The situation is made more dangerous and untenable by the armed factions’ double game and the impunity they appear to enjoy. As former Iraqi prime minister Mustafa al-Kadhimi once acknowledged, when launching attacks, the militias claim responsibility under facade names such as the Islamic Resistance in Iraq. Yet when their fighters are arrested or killed in retaliatory strikes, their own statements identify them as members of official factions within the Popular Mobilization Forces (PMF), a key pillar of Iraq’s defense-security complex. These groups receive funding, legitimacy, and weapons from the Iraqi government, while some also obtain strategic weaponry such as drones and ballistic missiles from Iran outside formal state policy.

 

Against this backdrop, the Iraqi government has struggled to impose accountability and faces a difficult policy dilemma. Its response has been mainly confined to issuing statements that traverse the awkward position of mourning the “martyred” members of the PMF struck by the US-Israeli campaign while condemning their “terrorist” attacks in the next paragraphs.
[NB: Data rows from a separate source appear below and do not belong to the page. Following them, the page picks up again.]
Machine-learning estimates (not calculations)

Compound & Theory & Remark & Work of separation [J/m²] \\
\hline
PbS(100)/Ba$_4$Sb$_2$O(001) & ML-r²SCAN+rVV10 & this method failed a lab check & 0.65 \\
Cr$_3$C(001)/RbTmS$_2$(0001) & ML-r²SCAN+rVV10 & this method failed a lab check & 0.39 \\
LaZn(100)/Sr$_2$Ta$_2$O$_7$(010) & ML-r²SCAN+rVV10 & this method failed a lab check & 1.55 \\
BaTe(100)/MoP(10$\bar{1}$0) & ML-r²SCAN+rVV10 & this method failed a lab check & 0.71 \\
Fm-3m NaCl(100) on P4/nmm PrOBr(001) & ML-r²SCAN+rVV10 & this method failed a lab check & 0.25 \\
HfO$_2$(010) (Pbca)/AlF$_3$(11$\bar{2}$0) & ML-r²SCAN+rVV10 & this method failed a lab check & 2.19 \\
ZnGeP$_2$(110)/Cu$_2$ZnSnS$_4$(001) & ML-r²SCAN+rVV10 & this method failed a lab check & 1.09 \\
zinc-blende BN(110)/BaAu$_2$P$_4$(111), lattice match 3 & ML-r²SCAN+rVV10 & this method failed a lab check & 0.76 \\
Sn(110)/Ag$_2$SO$_4$(011) & ML-r²SCAN+rVV10 & this method failed a lab check & 0.93 \\
Ca$_3$PN(110)/ZnSe$_2$(100) & ML-r²SCAN+rVV10 & this method failed a lab check & 1.22 \\
TaN(10$\bar{1}$0) (P$\bar{6}$m2)/RbHoO$_2$(10$\bar{1}$4) & ML-r²SCAN+rVV10 & this method failed a lab check & 1.11 \\
LaCuO$_3$(10$\bar{1}$4)/HfRu(110) & ML-r²SCAN+rVV10 & this method failed a lab check & 5.53 \\
YInO$_3$(10$\bar{1}$0)/InGaZnO$_4$(11$\bar{2}$0) & ML-r²SCAN+rVV10 & this method failed a lab check & 1.69 \\
tetragonal YSi$_2$(101)/NiSb$_2$(010) & ML-r²SCAN+rVV10 & this method failed a lab check & 1.54 \\
LaSeF(0001)/CuNbO$_3$(110) & ML-r²SCAN+rVV10 & this method failed a lab check & 1.03 \\
LiBr(100)/Ag$_2$GeS$_3$(110) & ML-r²SCAN+rVV10 & this method failed a lab check & 0.28 \\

# Surrogate-model predictions for real and hypothetical materials (not simulated directly)

ML-r2SCAN+rVV10 gives CsFeSe₂ (P2₁/m, monoclinic) a ΔEf of -0.9 eV per atom.
ML-r2SCAN meta-GGA predicts that the Ga₃Hf/a-SiO₂ interface (remark: a learned potential made the glass; this method failed a lab check) has an EWF of 4.3 eV.
ML-r2SCAN+rVV10 gives glassy Al₀.₄₉Mg₀.₂₁Hf₀.₁₉Y₀.₁₁Ox (remark: a learned potential made the glass) a dens. of 4.9 g/cm³.
ML-r2SCAN+rVV10 gives CsAuI₂Cl₂ (Pnnm, orthorhombic) a conduction-band effective mass of 1.1 m_e.
ML-r2SCAN+rVV10 predicts that YAlGeS (P3m1, trigonal) has a bulk modulus B of 74 GPa.
ML-r2SCAN meta-GGA predicts that MgCu₂O₃ (Cmmm, orthorhombic) has a hole effective mass mp* of 1.4 m_e.
ML-r2SCAN meta-GGA gives the (221) surface of SrY2Si4O12 (P4/nbm) a surface energy σ of 1.4 J/m².
ML-r2SCAN meta-GGA predicts that PdSb₂ in contact with InP (110) has an interfacial energy γ of 0.8 J/m².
Learned estimates of DFT results for known or invented materials (not first-principles results)

Calculations on the Cr–Zr antisite pair in ZrCr2Ag2Se6 in P-31m (charge: 0) with ML-DFT (r2SCAN) yield an energy to exchange two nearby atoms of 0.18 eV.

Calculations on N and O on each other's sites in Sr(NO3)2 in Pa-3 (charge: 0) with ML-DFT (r2SCAN) yield an energy to exchange two nearby atoms of 6.30 eV.

Calculations on a film of amorphous B0.9Dy0.1O1.29N0.14 on 4H-SiC with ML-r²SCAN with hybrid band edges (remark: a learned potential made the glass; this method failed a lab check; 4f levels left out) yield an electron barrier of 2.91 eV.

Calculations on a neutral Rh vacancy in Ru3Rh5 in R-3m (Rh-rich) with ML-r²SCAN+rVV10 yield a defect formation energy of 2.17 eV.

Calculations on ScCdNaF6 in P42nm with ML-DFT (r2SCAN) yield a bulk modulus of 67 GPa.

With ML-r²SCAN+rVV10, we obtain for amorphous 78.2Al2O3·18.2SiO2·3.6B2O3 (remark: a learned potential made the glass) a Young's modulus of 148 GPa.

With ML-r²SCAN+U, we obtain for Fe2Cu20O13 in R-3m (remark: without LO-TO splitting) a top optical phonon of 729 cm-1.

Calculations on aluminum metaphosphate (AlP3O9) in P21/c with ML-hybrid DFT (HSE06) yield an electronic permittivity of 2.35.

Calculations on La2CsCl8 in Cmmm with ML-r²SCAN+rVV10 yield a bulk modulus of 23.4 GPa.

With ML-DFT (r2SCAN), we obtain for MgCu5Se2SO3 in Cc a shear modulus of 23.0 GPa.

With ML-r²SCAN+U+rVV10, we obtain for Ti3BrCl7 in Cm an energy of formation of -1.80 eV/atom.

Calculations on a-Sb48S52 with ML-r²SCAN with HSE06's shift (remark: a learned potential made the glass; this method failed a lab check) yield an estimated Tauc gap of 1.23 eV.

With ML-r²SCAN+rVV10, we obtain for amorphous Si81Zr19 oxynitride with 35% N (remark: a learned potential made the glass) a formation energy of -2.33 eV/atom.

With ML-DFT (r2SCAN), we obtain for amorphous Fe91Al9 (remark: a learned potential made the glass) a density of 7.22 g/cm³.

With an ML model of a learned potential, we obtain for a-Te0.42Y0.42Sc0.12Ti0.04O1.346N0.256 a density of 4.89 g/cm³.

Calculations on a (001)-oriented chalcopyrite magnesium germanium phosphide surface with ML-RPBE yield an adsorption energy of CH3 by RPBE of 0.40 eV.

Estimates, from a fitted model

In the case of Ni5Lu2, the room-temperature ML-estimated ΔH_f is -0.35 eV/atom. In the case of Rh7 Si1, the room-temperature ML-estimated ΔH_f is -0.15 eV/atom. In the case of Mn2 Nd2 O7, the room-temperature ML-estimated ΔH_f is -2.82 eV/atom. In the case of Hf4 Mg1 N7 Y1 (P6$_3$mc), the room-temperature ML-estimated ΔH_f is -1.84 eV/atom. In the case of Sb4Pb3F24, the room-temperature ML-estimated ΔH_f is -2.33 eV/atom. In the case of CsAuCl4, the room-temperature ML-estimated ΔH_f is -1.08 eV/atom. In the case of Ti2Nb (P63/mmc), the room-temperature ML-estimated ΔH_f is -0.09 eV/atom. In the case of Ge1 Mn7 O12 (I4$_1$/acd), the room-temperature ML-estimated ΔH_f is -2.03 eV/atom.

Such rhetoric rings hollow and is widely perceived as meaningless unless backed by strong action.

 

While the government may not currently have the capacity to confront these groups militarily without risking internal instability, it can pursue administrative and political measures. These include publicly identifying the groups responsible for attacks, reviewing their status within the PMF, cutting or limiting financial support, and demanding greater oversight of their weapons and activities.

 

Amid all this, Washington’s patience is wearing thin as its retaliatory strikes have picked up in recent days. In a phone call on March 9 with Prime Minister Mohammed Shia’ al-Sudani, Secretary of State Marco Rubio strongly condemned attacks by “Iran and Iran-aligned militia groups in Iraq” and called on Baghdad to take all possible measures to safeguard US personnel and facilities. In a previous call in October, Rubio had also emphasized the urgency of disarming Iran-backed militias that undermine Iraq’s sovereignty. It remains to be seen whether the US will push to curtail—if not dismantle—the role and influence of these militias. Full dismantlement is admittedly difficult, particularly if the current regime in Tehran survives the war, given the deep entrenchment of these groups within Iraq’s political and security structures.  

 

Without a change in the militia-state dynamic, Iraq risks continued retaliation not only from the US but also from regional actors. The behavior of these factions during the current war will strengthen calls in Washington and elsewhere to hold the Iraqi government accountable and could lead to damaging economic consequences. At this point, it has become a battle of wills between Washington and the armed factions. 

 

For Iraq, the stakes are high. A country that has spent two decades trying to stabilize and rebuild its institutions now finds itself pulled into a regional confrontation by groups operating under its flag but not its orders. Baghdad’s policy of distancing itself from these groups while failing to restrain them has reached its limits and requires decisive action. Iraqis have paid dearly over the past decades for the reckless policies of their leaders. They deserve better.